Contributing as much money as possible to retirement savings is essential -- especially with so many people having too little saved for the future.

But while you need to invest for your later years, you may not want to devote all your spare cash to this goal if you haven't checked a few other items off your to-do list first. In particular, there's two tasks you may want to undertake before you max out your retirement accounts. 

Tipped over 401(k) jar full of coins.

Image source: Getty Images.

1. Pay off high-interest consumer debt

If you have high-interest debt, chances are good you're paying far more in interest to your creditors than you could reasonably expect to earn by investing. Your interest costs will also eat up the cash available to you, making it harder for you to invest what you need to retire comfortably. 

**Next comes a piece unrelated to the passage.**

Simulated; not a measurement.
{"formula": "Rb2MnS2", "space_group": "Ibam", "property": "electric field gradients and quadrupole couplings", "method": {"name": "r²SCAN+rVV10", "program": "dft", "known_error": "In our tests on 74 crystals, none a known magnet or with a U, 83 quadrupole couplings lay typically 10% from the measured ones, but small ones can be far off, and in four salts with nearly degenerate d orbitals Fe's Mössbauer splittings were mostly 1.6 to 3 times too large."}, "notes": ["The gradients are for atoms at rest. Vzz is the tensor's principal value of largest size. A coupling is the size of eQVzz/h, for the isotope's tabulated quadrupole moment Q (Stone, IAEA, INDC(NDS)-0833, 2021).", "The gradients are those of the magnetic state, whose order, uneven filling of the orbitals or slight distortion can give a site a gradient or an asymmetry that the structure's symmetry forbids. Where it makes a site's atoms differ, the largest is given. An NQR line leaves out the hyperfine field of that order, which would split it.", "The remaining notes are on the crystal's structure and ground state.", "Without a U, the gap in r²SCAN+rVV10 of a compound with moments on an open d shell can be several times too narrow.", "r²SCAN+rVV10 can choose the wrong magnetic order, or give one to a crystal that really has none."], "values": {"sites": {"Rb": {"Vzz_1e21_V_per_m2": -2.98, "asymmetry": 0.18, "isotope": "87Rb", "quadrupole_coupling_size_MHz": 9.61, "highest_NQR_line_MHz": 4.83}, "Mn": {"Vzz_1e21_V_per_m2": -1.97, "asymmetry": 0.04, "Vzz_axis": "along c", "isotope": "55Mn", "quadrupole_coupling_size_MHz": 15.7, "highest_NQR_line_MHz": 4.71}, "S": {"Vzz_1e21_V_per_m2": -2.58, "asymmetry": 0.2, "isotope": "33S", "quadrupole_coupling_size_MHz": 4.33, "highest_NQR_line_MHz": 2.18}}}, "structure": {"cell": {"a": 7.072, "b": 13.127, "c": 6.184}, "sites": [["Rb", "8j", 0.1561, 0.3516, 0], ["Mn", "4a", 0, 0, 0.25], ["S", "8j", 0.1856, 0.0997, 0]], "relaxed_in": "r²SCAN+rVV10", "starting_structure": "a measured one from the Crystallography Open Database"}, "ground_state": {"method": "r²SCAN+rVV10", "program": "dft", "energy_above_hull_meV_per_atom": 0, "magnetic_order": "antiferromagnetic"}, "notes_on_the_results": {"notes": ["By Löwdin's projections, Mn's d orbitals hold 5.45 electrons, and dxy + dx²−y² − (dxz + dyz)/2 − dz² is −0.02, with z along the axis of Vzz. These counts move charge from anions to cations, so they compare only between sites with like neighbours, and to about 0.03 electron. A positive imbalance makes Vzz more positive, but uneven p orbitals, which aren't counted, often outweigh it."]}, "run_times": {"this_property": ["r²SCAN+rVV10 single point with electric field gradients (10 atoms, 128 k-points, spin-polarised): 22 s on 16 vCPUs (AMD EPYC).", "r²SCAN+rVV10 single point (10 atoms, 128 k-points, spin-polarised): 25 s on 16 vCPUs (AMD EPYC).", "Together these used 13 vCPU-minutes."]}}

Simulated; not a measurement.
{"formula": "MgVF4", "space_group": "Cmmm", "property": "lattice thermal conductivity", "of": {"temperature_K": 300}, "method": {"name": "the phonons' Boltzmann equation with three-phonon, four-phonon and isotope scattering but none by spins, and wave-like tunnelling between branches, on forces from r²SCAN+U", "program": "The DFT code, phono3py 4.13 and FourPhonon 1.3, with our own scripts for the force constants", "known_error": "In our test of r²SCAN near 300 K on 44 crystals that are bonded in three dimensions, it lay typically 13% above single crystals' measured values and 50% above polycrystals', and one in ten was off by a factor of 2. None of those was a metal or a magnet, or held hydrogen."}, "notes": ["The conductivity is a mean over directions, for the perfect lattice as it is at 0 K, whether or not that survives to this temperature.", "The force constants were fitted to the forces in 76 randomly displaced supercells, with Born charges found by perturbation theory with PBEsol+U, on the crystal as relaxed in that, with a U of 2.4 eV on V.", "The strongest bonds set the cubic forces' share, which says little of a loosely held atom.", "The carriers' medians are weighted by the heat that each mode carries, and that of the free path needn't be the product of the other two. These medians follow whichever modes still carry the heat, so more scattering can raise them.", "Branches are counted from the lowest at each wavevector.", "The phonons' mesh has 1,666 wavevectors, and a listed mode's share of the heat is that of all its equivalent wavevectors together. The modes nearest Γ also stand for the longer waves that the mesh misses, so their shares, and those of the lowest frequencies, depend on the mesh.", "Tunnelling between branches is in the conductivity, and is left out of the shares of the heat and of the medians.", "The grains' walls are taken to scatter every phonon. The values by axis within one grain include tunnelling.", "The crystal is taken as perfectly ordered, and any mixing of its elements on one kind of site, as in a solid solution, would usually lower the conductivity, and greatly if their masses differ widely.", "An element's sites are numbered in the order in which the structure lists them.", "The heat capacity and the diffusivity too are the vibrations' alone.", "Wavevectors q are in the reciprocal axes of the conventional cell.", "The remaining notes are on the crystal's structure and ground state.", "In our tests on five chlorides and bromides, the gap in r²SCAN with a U was up to 1.5 eV too narrow. We have tested no fluoride, whose gap may be several eV too narrow.", "r²SCAN+U can choose the wrong magnetic order, or give one to a crystal that really has none."], "values": {"conductivity_W_per_m_K": 17, "conductivity_by_axis_W_per_m_K": {"a": 14, "b": 13, "c": 22}, "isotopically_pure_conductivity_W_per_m_K": 17, "conductivity_in_100_nm_grains_W_per_m_K": 13, "conductivity_by_axis_within_one_100_nm_grain_W_per_m_K": {"a": 11, "b": 10, "c": 17}, "frequency_below_which_heat_is_carried_in_100_nm_grains_cm-1": {"50%": 140, "90%": 284}, "percent_of_heat_by_the_lowest_three_branches_in_100_nm_grains": 50, "lattice_thermal_diffusivity_mm2_per_s": 5.7, "isochoric_heat_capacity_MJ_per_m3_K": 2.92, "heat_carriers": {"median_free_path_nm": 19, "median_speed_km_per_s": 3.3, "median_lifetime_ps": 5.6, "percent_of_heat_capacity_that_carries_half_the_heat": 4.5}, "frequency_below_which_heat_is_carried_cm-1": {"50%": 119, "90%": 258}, "percent_of_heat_by_frequency_cm-1": {"0 to 50": 13, "50 to 100": 27, "100 to 150": 23, "150 to 200": 16, "200 to 250": 10, "250 to 300": 4, "300 to 350": 3, "over 350": 4}, "percent_of_heat_by_branch": {"1": 25, "2": 21, "3": 11, "4": 14, "5": 6, "6": 5, "7 to 18": 18}, "modes_that_carry_the_most_heat": [{"branch": 3, "at": "q = (0, 0, 1/17)", "equivalent_wavevectors": 2, "frequency_cm-1": 43, "speed_km_per_s": 6.8, "lifetime_ps": 35, "percent_of_heat": 1.2}, {"branch": 2, "at": "q = (0, 1/7, 1/17)", "equivalent_wavevectors": 4, "frequency_cm-1": 41, "speed_km_per_s": 4.4, "lifetime_ps": 40, "percent_of_heat": 1.1}, {"branch": 2, "at": "q = (0, 0, 1/17)", "equivalent_wavevectors": 2, "frequency_cm-1": 25, "speed_km_per_s": 4.0, "lifetime_ps": 91, "percent_of_heat": 1.1}, {"branch": 1, "at": "q = (0, 1/7, 1/17)", "equivalent_wavevectors": 4, "frequency_cm-1": 29, "speed_km_per_s": 3.7, "lifetime_ps": 56, "percent_of_heat": 1.1}, {"branch": 2, "at": "q = (1/7, 0, 0)", "equivalent_wavevectors": 2, "frequency_cm-1": 28, "speed_km_per_s": 3.9, "lifetime_ps": 79, "percent_of_heat": 1.0}, {"branch": 1, "at": "q = (1/7, 1/7, 1/17)", "equivalent_wavevectors": 8, "frequency_cm-1": 36, "speed_km_per_s": 3.2, "lifetime_ps": 32, "percent_of_heat": 0.8}, {"branch": 1, "at": "q = (0, 0, 1/17)", "equivalent_wavevectors": 2, "frequency_cm-1": 19, "speed_km_per_s": 3.0, "lifetime_ps": 120, "percent_of_heat": 0.8}, {"branch": 2, "at": "q = (0, 1/7, 0)", "equivalent_wavevectors": 2, "frequency_cm-1": 21, "speed_km_per_s": 3.0, "lifetime_ps": 100, "percent_of_heat": 0.8}], "heat_capacity_weighted_anharmonic_linewidth_percent_of_frequency": 1.4, "cubic_forces_at_classical_thermal_displacements_percent_of_harmonic": 20, "four_phonon_percent_of_heat_carrying_phonons_scattering": 11, "tunnelling_percent_of_conductivity": 2}, "structure": {"cell": {"a": 6.733, "b": 6.71, "c": 3.103}, "sites": [["Mg", "2a", 0, 0, 0], ["V", "2c", 0.5, 0, 0.5], ["F", "4g", 0.2931, 0, 0], ["F", "4j", 0, 0.1896, 0.5]], "relaxed_in": "r²SCAN+U (U = 1 eV on V)", "starting_structure": "a calculated one from the Alexandria database"}, "ground_state": {"method": "r²SCAN+U", "program": "dft", "energy_above_hull_meV_per_atom": 5, "magnetic_order": "antiferromagnetic"}, "notes_on_the_results": {"notes": ["The forces are those of the antiferromagnetic state that was calculated, at 0 K. Its spins then have less symmetry than the crystal, so the fit averages the force constants over their domains, and misses the harmonic forces by 0.8%. Heat that the spins carry is left out, and so is their scattering of phonons. That scattering would lower the lattice's part, above all where the spins are disordered. In our test at 300 K, MnF₂, MnO and MnTe, and NiO and Fe₂O₃ with a U, came out at 0.7 to 1.4 times their measured conductivities, but Cr₂O₃ at 3.4 times.", "The conductivity would be 13% higher without four-phonon scattering, and 2% lower in the relaxation-time approximation.", "Our own correction for the longest sound waves, which phono3py's mesh samples poorly, gives 6% of the conductivity.", "By the fitted force constants, the lowest optical mode at Γ is 65 cm⁻¹, with 100% of its kinetic energy on F (57% on F1 and 43% on F2); and the lowest mode of the waves that double the cell, at the zone-boundary point q = (1, 0, 0), is 96 cm⁻¹, moving the atoms mostly along b, with 46% of its kinetic energy on V, 35% on F (30% on F2) and 18% on Mg. A mode can be low because its atoms are heavy, so these shares needn't show which atom is held most loosely.", "A separate calculation of its harmonic spectrum, by frozen waves, found no imaginary mode at its own wavevectors."]}, "run_times": {"this_property": ["Drawing of randomly displaced supercells: 1 s on 4 vCPUs (AMD EPYC).", "r²SCAN+U single point, 72 runs (spin-polarised): from 7 s (36 atoms, 12 k-points) to 27 s (60 atoms, 12 k-points) on 16 vCPUs (AMD EPYC), summing to 18 min.", "r²SCAN+U single point, 8 runs (spin-polarised): from 21 s (36 atoms, 2×2×2 k-mesh) to 31 s (36 atoms, 9 k-points) on 4 vCPUs (AMD EPYC), summing to 3.5 min.", "PBEsol+U single point, 2 runs (12 atoms, spin-polarised): 8 s (64 k-points) and 14 s (256 k-points) on 4 vCPUs (AMD EPYC).", "PBEsol+U relaxation (12 atoms, 64 k-points, spin-polarised, 6 steps): 17 s on 4 vCPUs (AMD EPYC).", "PBEsol+U single point with band energies (12 atoms, 256 k-points, bands at 121 k-points, spin-polarised): 9 s on 16 vCPUs (AMD EPYC).", "PBEsol+U single point with band energies (12 atoms, 256 k-points, bands at 18 k-points, spin-polarised): 17 s on 4 vCPUs (AMD EPYC).", "PBEsol+U DFPT permittivity and Born charges with their ground state (12 atoms, 96 k-points, further k-points of its own for the field's response, spin-polarised): 15 s on 16 vCPUs (AMD EPYC).", "phono3py and FourPhonon, phonon Boltzmann transport with three-phonon scattering and randomly sampled four-phonon processes, after a fit of force constants to given forces (6 atoms, 1,666 three-phonon q-points): 3.8 min on 16 vCPUs (AMD EPYC).", "Together these used 6.2 vCPU-hours."]}}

It's best to take care of this debt ASAP so you don't have this obligation hanging over your head and so you don't continue wasting money on interest. Rather than maxing out your retirement accounts, contribute only enough to your 401(k) to get the employer match and then devote every extra dollar to getting rid of the debt you owe. 

You should do this only if you're serious about getting out of debt and staying out of debt. Once you're done with paying off your creditors, reallocate some of the money you were sending them to shoring up your retirement account balances. 

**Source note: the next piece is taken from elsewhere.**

with no barrier": [8.0, 230, 4000, 35000, 130000, 180000, 170000], "still_changing_in_the_last_cycle": "50 °C", "C left in broken ligands by its first dose": [6.2, 0.072, 0.0095, 0.04, 0.19, 0.79, 0.3]}, "rev-vdW-DF2, if every adsorbate crowds every other": {"50 °C": "unlimited growth, with solid C favoured", "75 °C": "self-limited growth, off the film's composition", "100 to 125 °C": "no growth of Ni2Si", "150 °C": "unlimited growth, off the film's composition, with solid C favoured", "175 °C": "unlimited growth, off the film's composition", "200 °C": "unlimited growth, off the film's composition, with solid C favoured", "225 to 325 °C": "no growth of Ni2Si", "350 to 375 °C": "unlimited growth, off the film's composition, with solid C favoured", "400 to 650 °C": "no growth of Ni2Si"}, "rev-vdW-DF2, if a metal atom can join or leave the film with one halogen, as at a kink": {"50 to 75 °C": "no growth of Ni2Si, with solid C favoured", "100 °C": "self-limited growth, off the film's composition, with solid C favoured", "125 to 200 °C": "unlimited growth, off the film's composition, with solid C favoured", "225 to 300 °C": "unlimited growth, off the film's composition, with solid C favoured; a dose converts or removes nearly all of the main solid within reach, so the amounts may depend on that assumed depth", "325 to 650 °C": "unlimited growth, off the film's composition, with solid C favoured"}}, "one_simulated_cycle": {"about": "Cycle 100 of rev-vdW-DF2's simulation at 100 °C, on each nm². Only the largest amounts are given.", "doses": [{"dose": "Ni(CH2CHCH2)2", "gases_given_off_less_taken_up": {"Ni(CH2CHCH2)2(g)": -0.25, "CH2CCH2(g)": 0.087}, "left_after_its_purge": {"SiCl*": 11, "Ni*": 2.5, "Ni(CH2CHCH)*": 2.1, "Ni(CH2CHCH2)(CH2CHCH)*": 0.81, "C2*": 0.51}, "change_in_solids": {"Ni(s)": 0.58}}, {"dose": "SiH3Cl", "gases_given_off_less_taken_up": {"CH3CHCH2(g)": 0.25, "CH2CCH2(g)": 0.16}, "left_after_its_purge": {"SiCl*": 11, "Ni(CH2CHCH)*": 3.1, "Ni*": 2.5, "C2*": 0.3, "CHC*": 0.2, "Ni(CH2CCH2)*": 0.08}, "change_in_solids": {"Ni(s)": -0.33}}]}, "simulated_window_up_to_400_°C": {"rev-vdW-DF2": "none", "r²SCAN+rVV10": "none", "optB88-vdW": "none", "RPBE": "none", "agreement": "No functional has one.", "rev-vdW-DF2, if every adsorbate crowds every other": "none", "rev-vdW-DF2, if a metal atom can join or leave the film with one halogen, as at a kink": "none", "self-limited growth, without the window's other conditions": {"rev-vdW-DF2": "100 °C", "r²SCAN+rVV10": "100 to 150 °C", "optB88-vdW": "75 to 100 and 200 to 225 °C", "RPBE": "50 to 75 °C"}}}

2. Save up an emergency fund

If you're living paycheck to paycheck without any savings, you could find yourself making difficult choices when unexpected expenses come up. You could be forced to borrow and find yourself with high-interest consumer debt you have to pay back. Or you could end up pulling money out of your retirement accounts to cover the emergency costs, which could lead to penalties and taxes

You don't want to lock up all of your money in a retirement account that you can't easily make withdrawals from if you don't have an emergency account to rely on when something goes wrong. So, again, contribute enough to get your employer match and put any additional spare cash into an emergency fund.

Once you have enough saved to cover several months of living expenses -- around three to six months is advised by most experts -- you can get more serious about trying to max out your retirement savings accounts with your extra funds. 

Be smart about how you allocate your assets

If you're like most people, you have only a limited amount of spare cash -- so making smart choices about what to do with it is essential.

You definitely want to contribute enough to your 401(k) to get the full employee match. But beyond that, if you don't have an emergency fund or if you're in a lot of debt, devoting some of your money to these goals just makes sense rather than maxing out your retirement plans.

Once you have paid down your debt and have cash saved for emergencies, you can redirect the extra money toward supercharging your savings -- and you'll be in a much better financial position as you save for the future.